- PROBLEM -
Using the records below, find every line that includes "from" and copy it.

Saved data entries

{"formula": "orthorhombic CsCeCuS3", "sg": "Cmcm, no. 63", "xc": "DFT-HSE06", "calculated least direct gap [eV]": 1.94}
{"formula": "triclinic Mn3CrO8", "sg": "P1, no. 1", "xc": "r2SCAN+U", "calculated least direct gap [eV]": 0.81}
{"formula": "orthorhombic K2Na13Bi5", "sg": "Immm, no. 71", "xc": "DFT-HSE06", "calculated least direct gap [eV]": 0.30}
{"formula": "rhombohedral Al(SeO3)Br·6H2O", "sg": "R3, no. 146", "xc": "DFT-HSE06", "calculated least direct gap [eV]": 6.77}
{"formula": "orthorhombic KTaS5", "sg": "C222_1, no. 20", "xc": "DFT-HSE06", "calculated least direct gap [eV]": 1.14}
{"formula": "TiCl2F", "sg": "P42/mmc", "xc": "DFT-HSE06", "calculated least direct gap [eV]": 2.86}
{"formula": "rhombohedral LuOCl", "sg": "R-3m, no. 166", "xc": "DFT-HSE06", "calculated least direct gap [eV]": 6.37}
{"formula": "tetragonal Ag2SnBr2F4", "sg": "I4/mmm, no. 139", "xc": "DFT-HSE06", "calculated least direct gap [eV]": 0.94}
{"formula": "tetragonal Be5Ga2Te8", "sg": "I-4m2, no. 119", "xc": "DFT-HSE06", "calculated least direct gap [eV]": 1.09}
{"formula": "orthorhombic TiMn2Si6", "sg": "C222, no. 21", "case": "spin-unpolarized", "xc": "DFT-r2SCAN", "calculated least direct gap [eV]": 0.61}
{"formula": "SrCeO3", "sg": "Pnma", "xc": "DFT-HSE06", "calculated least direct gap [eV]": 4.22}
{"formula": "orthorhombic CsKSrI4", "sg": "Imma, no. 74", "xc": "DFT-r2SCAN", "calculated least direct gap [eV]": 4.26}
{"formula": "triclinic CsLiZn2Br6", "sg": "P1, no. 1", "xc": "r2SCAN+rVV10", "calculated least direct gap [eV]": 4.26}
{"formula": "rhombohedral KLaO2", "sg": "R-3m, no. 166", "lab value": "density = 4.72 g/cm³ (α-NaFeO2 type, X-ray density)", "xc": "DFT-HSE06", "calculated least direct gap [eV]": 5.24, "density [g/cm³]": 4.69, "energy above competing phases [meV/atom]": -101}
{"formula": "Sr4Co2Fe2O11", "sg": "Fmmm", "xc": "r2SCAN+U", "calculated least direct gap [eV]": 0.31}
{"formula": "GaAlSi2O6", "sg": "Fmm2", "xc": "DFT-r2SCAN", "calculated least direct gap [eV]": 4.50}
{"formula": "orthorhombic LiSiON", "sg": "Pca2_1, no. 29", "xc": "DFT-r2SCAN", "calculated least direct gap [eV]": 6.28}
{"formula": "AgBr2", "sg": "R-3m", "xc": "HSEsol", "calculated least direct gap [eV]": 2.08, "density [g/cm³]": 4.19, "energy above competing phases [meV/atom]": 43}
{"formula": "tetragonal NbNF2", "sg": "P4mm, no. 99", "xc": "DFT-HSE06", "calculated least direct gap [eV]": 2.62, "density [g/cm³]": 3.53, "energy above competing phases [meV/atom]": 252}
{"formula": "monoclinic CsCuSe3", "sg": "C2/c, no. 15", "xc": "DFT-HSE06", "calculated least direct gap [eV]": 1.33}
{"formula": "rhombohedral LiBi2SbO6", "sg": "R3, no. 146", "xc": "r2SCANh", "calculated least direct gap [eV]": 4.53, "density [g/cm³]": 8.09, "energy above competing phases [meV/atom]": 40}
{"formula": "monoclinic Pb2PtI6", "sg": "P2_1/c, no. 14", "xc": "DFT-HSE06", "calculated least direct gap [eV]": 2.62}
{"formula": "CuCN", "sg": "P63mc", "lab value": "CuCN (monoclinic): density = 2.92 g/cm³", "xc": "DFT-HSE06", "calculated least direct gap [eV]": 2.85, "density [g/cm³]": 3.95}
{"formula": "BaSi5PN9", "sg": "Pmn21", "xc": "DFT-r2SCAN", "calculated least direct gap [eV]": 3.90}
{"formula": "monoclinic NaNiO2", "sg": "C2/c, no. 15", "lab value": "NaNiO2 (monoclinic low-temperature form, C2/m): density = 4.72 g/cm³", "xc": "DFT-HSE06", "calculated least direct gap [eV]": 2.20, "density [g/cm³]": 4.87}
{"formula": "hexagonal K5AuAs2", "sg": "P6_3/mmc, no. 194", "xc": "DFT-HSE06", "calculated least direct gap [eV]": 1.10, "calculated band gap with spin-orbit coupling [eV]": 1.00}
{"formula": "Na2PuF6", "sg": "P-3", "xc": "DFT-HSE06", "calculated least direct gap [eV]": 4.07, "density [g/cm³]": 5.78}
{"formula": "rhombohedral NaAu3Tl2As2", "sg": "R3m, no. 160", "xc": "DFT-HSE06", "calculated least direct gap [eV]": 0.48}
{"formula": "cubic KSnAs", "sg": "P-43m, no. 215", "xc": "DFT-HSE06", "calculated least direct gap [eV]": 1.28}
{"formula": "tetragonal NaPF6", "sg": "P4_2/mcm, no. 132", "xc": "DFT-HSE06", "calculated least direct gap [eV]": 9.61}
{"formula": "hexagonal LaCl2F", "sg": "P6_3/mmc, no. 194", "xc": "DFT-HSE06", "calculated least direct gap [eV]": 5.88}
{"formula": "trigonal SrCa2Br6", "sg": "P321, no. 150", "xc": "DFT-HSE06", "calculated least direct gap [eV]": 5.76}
---
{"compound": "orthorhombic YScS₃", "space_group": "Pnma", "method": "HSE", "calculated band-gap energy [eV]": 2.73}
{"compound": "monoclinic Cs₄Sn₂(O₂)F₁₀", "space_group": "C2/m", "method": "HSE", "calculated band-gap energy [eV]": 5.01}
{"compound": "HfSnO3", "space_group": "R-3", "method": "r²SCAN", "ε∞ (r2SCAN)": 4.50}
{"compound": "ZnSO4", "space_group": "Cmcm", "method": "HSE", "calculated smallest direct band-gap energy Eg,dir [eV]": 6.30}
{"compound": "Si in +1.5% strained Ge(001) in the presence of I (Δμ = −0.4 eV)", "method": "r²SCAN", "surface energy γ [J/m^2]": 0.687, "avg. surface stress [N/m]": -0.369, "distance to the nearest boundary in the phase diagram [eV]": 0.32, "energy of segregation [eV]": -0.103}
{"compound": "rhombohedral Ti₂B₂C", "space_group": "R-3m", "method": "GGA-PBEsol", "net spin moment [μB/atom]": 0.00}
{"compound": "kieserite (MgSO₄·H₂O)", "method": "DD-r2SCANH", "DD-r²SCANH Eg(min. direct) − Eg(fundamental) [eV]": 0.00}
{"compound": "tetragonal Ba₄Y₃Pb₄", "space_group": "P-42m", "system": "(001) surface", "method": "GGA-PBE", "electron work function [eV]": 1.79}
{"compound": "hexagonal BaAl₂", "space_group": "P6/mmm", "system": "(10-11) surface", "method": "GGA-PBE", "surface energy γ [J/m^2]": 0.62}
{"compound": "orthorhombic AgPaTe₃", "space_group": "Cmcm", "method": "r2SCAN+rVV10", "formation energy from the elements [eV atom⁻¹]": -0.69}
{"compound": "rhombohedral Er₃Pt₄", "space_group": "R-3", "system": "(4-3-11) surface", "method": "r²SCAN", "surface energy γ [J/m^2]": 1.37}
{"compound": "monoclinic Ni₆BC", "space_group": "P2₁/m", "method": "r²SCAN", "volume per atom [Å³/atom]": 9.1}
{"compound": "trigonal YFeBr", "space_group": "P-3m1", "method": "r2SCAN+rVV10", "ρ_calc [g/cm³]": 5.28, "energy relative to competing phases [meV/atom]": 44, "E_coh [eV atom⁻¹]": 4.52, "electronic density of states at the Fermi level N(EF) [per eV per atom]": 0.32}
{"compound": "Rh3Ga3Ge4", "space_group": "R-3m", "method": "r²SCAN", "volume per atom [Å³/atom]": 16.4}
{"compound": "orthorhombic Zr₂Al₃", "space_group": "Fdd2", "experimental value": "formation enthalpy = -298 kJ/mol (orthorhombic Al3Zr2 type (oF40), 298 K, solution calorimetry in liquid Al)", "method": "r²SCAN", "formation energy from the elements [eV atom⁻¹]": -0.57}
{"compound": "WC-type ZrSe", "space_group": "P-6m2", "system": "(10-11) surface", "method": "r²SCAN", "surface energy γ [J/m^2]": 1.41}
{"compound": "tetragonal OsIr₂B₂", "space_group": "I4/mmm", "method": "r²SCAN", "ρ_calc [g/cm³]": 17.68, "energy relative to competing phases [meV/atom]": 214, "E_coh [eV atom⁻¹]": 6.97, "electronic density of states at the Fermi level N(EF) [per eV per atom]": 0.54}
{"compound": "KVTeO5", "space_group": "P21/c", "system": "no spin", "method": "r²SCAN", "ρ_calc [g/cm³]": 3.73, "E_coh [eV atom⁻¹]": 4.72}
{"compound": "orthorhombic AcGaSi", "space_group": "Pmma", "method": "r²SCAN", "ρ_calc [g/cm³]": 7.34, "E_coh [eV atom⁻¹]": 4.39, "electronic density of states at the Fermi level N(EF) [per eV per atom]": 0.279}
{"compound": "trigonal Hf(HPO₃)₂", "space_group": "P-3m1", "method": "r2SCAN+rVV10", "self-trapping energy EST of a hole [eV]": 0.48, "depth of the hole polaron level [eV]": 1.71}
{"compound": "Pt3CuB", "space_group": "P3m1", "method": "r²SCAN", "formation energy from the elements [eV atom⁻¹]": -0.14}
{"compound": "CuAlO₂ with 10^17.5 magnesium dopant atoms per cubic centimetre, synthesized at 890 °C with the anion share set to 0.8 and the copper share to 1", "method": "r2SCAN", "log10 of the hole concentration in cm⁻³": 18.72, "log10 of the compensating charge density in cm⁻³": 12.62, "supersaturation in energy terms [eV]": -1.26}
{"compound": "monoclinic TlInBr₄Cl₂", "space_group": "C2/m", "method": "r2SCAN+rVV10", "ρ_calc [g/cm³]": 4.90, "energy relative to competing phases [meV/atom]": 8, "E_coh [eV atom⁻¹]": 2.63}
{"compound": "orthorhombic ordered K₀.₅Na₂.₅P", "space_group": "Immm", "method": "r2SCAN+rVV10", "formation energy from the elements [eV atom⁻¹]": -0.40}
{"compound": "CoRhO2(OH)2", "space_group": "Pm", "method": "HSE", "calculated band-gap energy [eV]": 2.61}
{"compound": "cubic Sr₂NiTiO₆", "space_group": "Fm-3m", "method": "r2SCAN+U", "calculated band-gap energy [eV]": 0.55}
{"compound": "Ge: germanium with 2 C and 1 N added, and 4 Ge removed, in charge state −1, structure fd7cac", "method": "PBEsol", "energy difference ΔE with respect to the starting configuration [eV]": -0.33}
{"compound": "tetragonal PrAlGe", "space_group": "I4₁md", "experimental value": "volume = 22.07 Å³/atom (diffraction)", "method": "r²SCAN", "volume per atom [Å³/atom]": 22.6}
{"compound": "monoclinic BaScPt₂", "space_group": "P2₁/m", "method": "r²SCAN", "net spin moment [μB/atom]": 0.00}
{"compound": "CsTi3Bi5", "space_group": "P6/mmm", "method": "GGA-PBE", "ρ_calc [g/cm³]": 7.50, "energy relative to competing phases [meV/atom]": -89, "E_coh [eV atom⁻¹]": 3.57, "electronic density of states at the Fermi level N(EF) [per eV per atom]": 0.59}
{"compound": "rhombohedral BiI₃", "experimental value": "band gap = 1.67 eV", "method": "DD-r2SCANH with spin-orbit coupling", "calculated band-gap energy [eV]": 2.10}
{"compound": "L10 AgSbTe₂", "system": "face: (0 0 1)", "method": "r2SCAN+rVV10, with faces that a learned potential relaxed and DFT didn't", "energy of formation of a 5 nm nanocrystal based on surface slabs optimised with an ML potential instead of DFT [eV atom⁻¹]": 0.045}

- ANSWER SPACE -
{"compound": "orthorhombic AgPaTe₃", "space_group": "Cmcm", "method": "r2SCAN+rVV10", "formation energy from the elements [eV atom⁻¹]": -0.69}
{"compound": "orthorhombic Zr₂Al₃", "space_group": "Fdd2", "experimental value": "formation enthalpy = -298 kJ/mol (orthorhombic Al3Zr2 type (oF40), 298 K, solution calorimetry in liquid Al)", "method": "r²SCAN", "formation energy from the elements [eV atom⁻¹]": -0.57}
{"compound": "Pt3CuB", "space_group": "P3m1", "method": "r²SCAN", "formation energy from the elements [eV atom⁻¹]": -0.14}
{"compound": "orthorhombic ordered K₀.₅Na₂.₅P", "space_group": "Immm", "method": "r2SCAN+rVV10", "formation energy from the elements [eV atom⁻¹]": -0.40}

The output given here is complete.